With seating for 5,000, this cathedral is a display of waste and excess amid a nation where most can barely find the means to meet their basic needs. Flanked by his wife and an entourage of sycophants, Museveni presides over this colossal farce, symbolizing a government drowning in greed, detachment, and sheer callousness toward the very people it claims to serve. The so-called All Saints Cathedral, now lauded as East Africa’s largest worship space, is not a sanctuary for the faithful; it’s a fortress of the regime’s wealth and indulgence, starkly contrasting with the reality of ordinary Ugandans who live in poverty and despair.

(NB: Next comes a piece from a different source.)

Crystal  System  Method  Result
4H-SiC  Si vacancy complexed with a C-on-Si antisite defect, 4H polytype, charge -3, spin 1/2, on the hexagonal site of Si and the quasi-cubic site of Si, about Cs symmetry, nucleus: C with 3 Si at 1.77 to 1.78 Å, 3.42 Å from the atom with the most spin, mean of 2 alike  DD-PBE0 on HSE06 geometries  isotropic HFCC for ¹³C 9.15 MHz; axial component b of the carbon-13 hyperfine tensor (A∥ = a + 2b) 3.42 MHz; ∫(ρ↑ − ρ↓) dV over the atom's Voronoi cell 0.035 electrons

November 1, All Saints Day—a date meant to honor saints and sacrifices—has instead been hijacked by a power-hungry administration trying to clothe its iron-fisted rule with a thin, holy veneer. What blessing does this administration dare to claim when Ugandans suffer daily under a regime that uses religion as a tool for its self-serving agenda? Museveni has spent years manipulating religious symbolism to disguise his tyranny, positioning himself as some false savior to a nation he’s systematically exploited. This cathedral project is simply the latest in a long line of manipulations, and its leaders have sold their souls, willingly becoming puppets to cement Museveni’s political facade.
As the project pushes forward, demanding another Shs7 billion, we’re left questioning how much of this figure truly reaches the project and how much fills the pockets of officials and committee members. The government has mastered the art of converting public projects into personal treasure chests under the pretense of “national progress.” This cathedral is no exception; it’s merely the latest trophy in a portfolio of stolen wealth. Ugandans, robbed of their hard-earned tax shillings, have unwittingly funded this monumental lie—a structure built to entrench a regime that cares nothing for their struggles or faith.
Speaker of Parliament Anita Among’s remarks only deepen this spectacle’s grotesqueness. This isn’t about faith; it’s a theater, a stage where elites can showcase their mock humility while tightening their grip on power. The cathedral stands not as a sanctuary but as a playground for Uganda’s privileged, who parade as pious leaders while their real deeds contradict every value they claim to uphold.
The truth is glaring: All Saints Cathedral now serves as a symbol not of devotion but of deceit. This is the latest in Museveni’s arsenal of propaganda, and the Ugandan people are left to pay the price. It’s nothing more than a gleaming facade for a corrupt administration, one that distances itself from the people it’s bound to serve.